4. Notice again, like the last time I measured the Oppo UDP-205 DSD playback, noise floor level increases particularly with the jump from DSD128 to DSD256 and goes back down a bit with DSD512. I suspect there is a good explanation for this. I have not tried measuring my other DSD256+ capable gear at this point to compare how non-ESS DACs perform.
5. The GUI works but is rather spartan compared to many player software out there. This is why historically HQPlayer is used in conjunction with software like Roon for the user interface and library functions. Consider this into the complete system price when incorporating HQPlayer.
Another issue I had was that the program seems to buffer whole tracks or at least large proportions of tracks then begin the conversion before playback. This is fine for PCM upsampling but when doing DSD256 or DSD512 conversion, it can take many seconds to start playback. This wears on one's patience especially when it can take >10 seconds to start playback even with an overclocked >4GHz quad-core i7 processor with GPU assist. I know there are audiophiles who think buffering to RAM makes a big difference... But surely not when latency can be this severe, right?
6. Have fun with the demo and see if it meets your needs. It is a nice way to experiment on upsampling, trying different filter settings and listen to realtime PCM-to-DSD conversion with a 30-day trial. It's good to have the experience as an audiophile.

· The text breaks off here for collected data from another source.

# Simulated properties of Na13Li5Cu4Ag2Cl24, polymorph F3 (part 2 of 3)

The nominal charges in Na13Li5Cu4Ag2Cl24 are Na +1, Li +1, Cu +1, Ag +1 and Cl -1. A structure search gave the polymorphs and their orderings their names. “The learned potential” is the interatomic potential of that search. Our DFT code, like VASP, is a plane-wave DFT code. These logs supplement a report on the compound, whose other calculations supply the inputs that aren't derived here.

F3-3, one ordering of polymorph F3, as relaxed in r²SCAN+rVV10 with no U, in fractional coordinates:
P1; a 9.428, b 10.158, c 10.181, α 81.6, β 89.9, γ 90.0
Na 0.820 0.588 0.415
Na 0.824 0.338 0.160
Na 0.156 0.052 0.714
Na 0.820 0.836 0.660
Na 0.492 0.765 0.241
Na 0.490 0.497 0.000
Na 0.491 0.251 0.749
Na 0.492 0.005 0.496
Na 0.478 0.396 0.378
Na 0.151 0.422 0.580
Na 0.148 0.165 0.327
Na 0.824 0.716 0.038
Na 0.154 0.681 0.826
Li 0.156 0.322 0.936
Li 0.823 0.096 0.909
Li 0.821 0.455 0.779
Li 0.149 0.780 0.431
Li 0.481 0.614 0.646
Cu 0.816 0.204 0.525
Cu 0.825 0.025 0.350
Cu 0.156 0.553 0.163
Cu 0.493 0.841 0.877
Ag 0.489 0.123 0.115
Ag 0.150 0.925 0.082
Cl 0.633 0.924 0.022
Cl 0.667 0.295 0.946
Cl 0.659 0.658 0.821
Cl 0.692 0.076 0.676
Cl 0.648 0.440 0.590
Cl 0.686 0.830 0.420
Cl 0.634 0.181 0.316
Cl 0.654 0.549 0.204
Cl 0.337 0.613 0.446
Cl 0.315 0.957 0.295
Cl 0.285 0.366 0.171
Cl 0.323 0.714 0.037
Cl 0.299 0.122 0.931
Cl 0.321 0.467 0.793
Cl 0.358 0.846 0.694
Cl 0.320 0.215 0.540
Cl 0.988 0.261 0.771
Cl 0.989 0.628 0.622
Cl 0.016 0.973 0.497
Cl 0.957 0.344 0.402
Cl 0.022 0.706 0.246
Cl 0.946 0.095 0.146
Cl 0.987 0.500 0.985
Cl 0.982 0.889 0.872
Na has 6 Cl at 2.67–2.88 Å; Li has 5 or 6 Cl at 2.44–2.78 Å; Cu has 2 or 4 Cl at 2.20–2.56 Å; Ag has 5 or 6 Cl at 2.59–2.85 Å.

Whew! I knew going into HQplayer would take a bit of time and effort to characterize a number of the options it provides. (Which is probably why I procrastinated over the years in writing about this program.)
I know there has been discussion about the "Do digital audio players sound different? (Playing 16/44.1 music.)" blind test and whether capturing the 16/44.1 output as 24/96 conveys the "sound" of the devices being tested including the effects of the filters.

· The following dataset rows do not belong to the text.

Cl22 -0.00017 0.00017 -0.00020
Cl23 -0.00082 -0.00117 0.00006
Cl24 -0.00229 -0.00022 -0.00593
Cl25 0.00020 -0.00023 0.00217
Cl26 0.00000 -0.00031 -0.00019
Cl27 -0.00037 -0.00062 -0.00084
Cl28 -0.00257 -0.00004 -0.00042
Cl29 0.00107 0.00031 -0.00016
Cl30 0.00005 0.00047 0.00036
Cl31 -0.00018 0.00072 -0.00084
Cl32 0.00175 -0.00335 0.00060
Cl33 -0.00005 -0.00063 0.00050
Cl34 -0.00019 0.00008 0.00109
Cl35 0.00928 0.07835 -0.00692
Cl36 -0.00937 -0.00253 -0.00459
Cl37 -0.00004 0.00015 -0.00126
Cl38 0.00029 -0.00054 0.00021
Cl39 -0.00144 -0.00205 0.00247
Cl40 0.00007 -0.00033 -0.00038
Cl41 0.00022 0.00056 0.00002
Cl42 -0.00039 0.00018 0.00058
Bi1 -0.00033 -0.00131 0.00137
Bi2 0.00044 0.00363 0.00003
Bi3 0.00807 -0.00386 0.00084
Bi4 -0.00627 -0.04663 -0.00102

Cl35 moved by 0.00010 0.00062 0.01499; energy -100600.697360
Al1 -0.00020 0.00078 -0.00040
Al2 -0.00029 0.00089 -0.00056
Al3 -0.00105 0.00048 0.00113
Al4 0.00020 -0.00047 -0.00055
Al5 0.00012 -0.00007 0.00084
Al6 -0.00041 -0.00091 -0.00025
Al7 -0.00085 0.00116 -0.00085
Al8 -0.00092 0.00067 0.00285
Al9 -0.00114 0.00256 -0.00074
Al10 0.00037 0.00076 -0.00154
Cl1 -0.00141 -0.00166 0.00027
Cl2 0.00035 -0.00195 0.00182
Cl3 -0.00047 -0.00030 -0.00002
Cl4 -0.00031 -0.00043 0.00055
Cl5 -0.00042 0.00024 -0.00068
Cl6 0.00013 0.00117 0.00078
Cl7 0.00009 -0.00013 0.00084
Cl8 0.00002 0.00008 0.00006
Cl9 -0.00029 -0.00012 0.00002
Cl10 0.00031 -0.00064 0.00013
Cl11 0.00009 -0.00005 0.00015
Cl12 0.00058 -0.00018 -0.00026
Cl13 -0.00016 0.00007 -0.00074
Cl14 0.00021 0.00030 -0.00091
Cl15 0.00247 -0.00163 -0.00053
Cl16 -0.00034 0.00008 -0.00018
Cl17 -0.00010 -0.00110 0.00014
Cl18 0.00080 -0.00056 -0.00029
Cl19 0.00022 -0.00078 0.00011
Cl20 -0.00227 0.00018 0.00064
Cl21 0.00027 0.00037 0.00009
Cl22 0.00011 0.00012 0.00009
Cl23 -0.00011 -0.00074 0.00012
Cl24 0.00054 0.00333 -0.00122
Cl25 0.00014 -0.00454 -0.00003
Cl26 0.00014 -0.00011 -0.00015
Cl27 -0.00281 0.00045 0.00104
Cl28 0.00403 -0.00005 -0.00124
Cl29 0.00083 -0.00014 -0.00016
Cl30 0.00020 0.00037 0.00044
Cl31 0.00051 0.00003 0.00010
Cl32 0.00047 -0.00069 -0.00003
Cl33 0.00034 -0.00014 0.00012
Cl34 -0.00039 0.00003 0.00050
Cl35 0.01059 0.00080 -0.01447
Cl36 -0.00322 -0.00060 -0.00182
Cl37 0.00031 -0.00024 0.00013
Cl38 0.00026 -0.00028 -0.00011
Cl39 -0.00022 -0.00059 0.00038
Cl40 0.00001 -0.00012 -0.00010
Cl41 0.00016 0.00040 0.00003
Cl42 -0.00041 0.00037 0.00001
Bi1 -0.00030 -0.00008 0.00026
Bi2 -0.00007 0.00142 0.00072
Bi3 -0.00442 0.00293 0.00707
Bi4 -0.00228 -0.00076 0.00639

Cl35 moved by -0.00010 -0.00062 -0.01499; energy -100600.697362
Al1 0.00039 0.00102 -0.00123
Al2 -0.00072 0.00026 0.00020
Al3 -0.00042 0.00038 0.00228
Al4 0.00048 -0.00052 0.00105
Al5 -0.00019 -0.00029 -0.00003
Al6 -0.00044 -0.00068 0.00084
Al7 -0.00119 0.00045 -0.00027
Al8 0.00019 -0.00067 -0.00153
Al9 -0.00068 -0.00034 0.00113
Al10 0.00032 -0.00104 0.00035
Cl1 0.00113 0.00076 -0.00083
Cl2 0.00017 0.00058 -0.00081
Cl3 -0.00060 -0.00021 0.00014
Cl4 -0.00012 -0.00022 0.00065
Cl5 -0.00062 0.00026 -0.00026
Cl6 0.00066 -0.00144 -0.00071
Cl7 0.00011 0.00006 0.00022
Cl8 0.00016 0.00002 -0.00010
Cl9 -0.00035 -0.00011 -0.00011
Cl10 -0.00017 -0.00041 -0.00105
Cl11 0.00022 0.00020 -0.00008
Cl12 0.00066 -0.00006 -0.00018
Cl13 -0.00008 0.00006 -0.00032
Cl14 0.00012 0.00015 -0.00055
Cl15 -0.00058 -0.00296 0.00131
Cl16 0.00024 -0.00049 0.00114
Cl17 0.00057 -0.00038 -0.00027
Cl18 0.00017 -0.00040 -0.00082
Cl19 0.00016 -0.00070 -0.00027
Cl20 0.00133 0.00135 0.00008
Cl21 0.00017 0.00032 0.00002
Cl22 0.00012 -0.00001 -0.00037
Cl23 0.00005 -0.00089 0.00032
Cl24 -0.00026 -0.00289 0.00127
Cl25 0.00041 0.00429 -0.00054
Cl26 0.00015 0.00001 -0.00036
Cl27 0.00286 -0.00083 -0.00129
Cl28 -0.00285 0.00077 0.00233
Cl29 0.00061 -0.00023 -0.00025
Cl30 0.00015 0.00025 0.00006
Cl31 0.00005 -0.00037 -0.00082
Cl32 0.00000 0.00034 0.00031
Cl33 0.00061 0.00048 -0.00015
Cl34 -0.00066 0.00009 -0.00038
Cl35 -0.01061 -0.00150 0.01445
Cl36 0.00537 0.00172 0.00163
Cl37 0.00025 -0.00008 -0.00055
Cl38 0.00025 -0.00007 -0.00061
Cl39 0.00001 -0.00007 -0.00009
Cl40 0.00021 0.00002 -0.00007
Cl41 0.00015 0.00044 -0.00016
Cl42 -0.00063 0.00030 -0.00054
Bi1 -0.00006 -0.00011 0.00086
Bi2 -0.00006 0.00115 -0.00003
Bi3 0.00490 0.00167 -0.00880
Bi4 -0.00213 0.00057 -0.00619

Cl36 moved by 0.01500 0.00001 0.00000; energy -100600.696673
Al1 -0.00119 0.00139 -0.00058
Al2 -0.00174 0.00039 -0.00039
Al3 -0.00026 0.00041 0.00149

IMO, 24/96 is certainly adequate for the purpose and I'll talk about why this is next time... In the meantime, please keep sending in your results. Big thanks to those who have already done so!
Back in December, I mentioned that I finally updated my main computer from 16GB to 32GB RAM. That is a little bit of a milestone considering that RAM requirements really haven't increased much for many years now for home use. This past week I finally hit another computer milestone and got my first 1TB SSD:
Nothing special, just a WD 1TB Blue SSD; I was also tempted by the Samsung 860 EVO 1TB for a few more bucks. What is remarkable of course is how fast prices are dropping - down to US$130 these days for that terabyte. I remember clearly a decade ago in 2008 buying my first 1TB hard drive (a Hitachi Deskstar). In just a handful of years from now, I believe we'll be able to all own multi-terabytes of solid-state storage for a few hundred dollars for large lossless and high-res music collections. Exciting.
By the way, through my 10GbE home network, I'm seeing throughput of >300MB/s (~3Gbps) Windows sustained file copy from SSD to SSD between my upstairs Workstation to the basement Server computer over Samba. Not bad. Looking forward to the day when every storage device can transfer data at such a speed over the home network on low-power storage devices, silently, without hard drives going to sleep or any spin-up time. That's what technological progress looks like.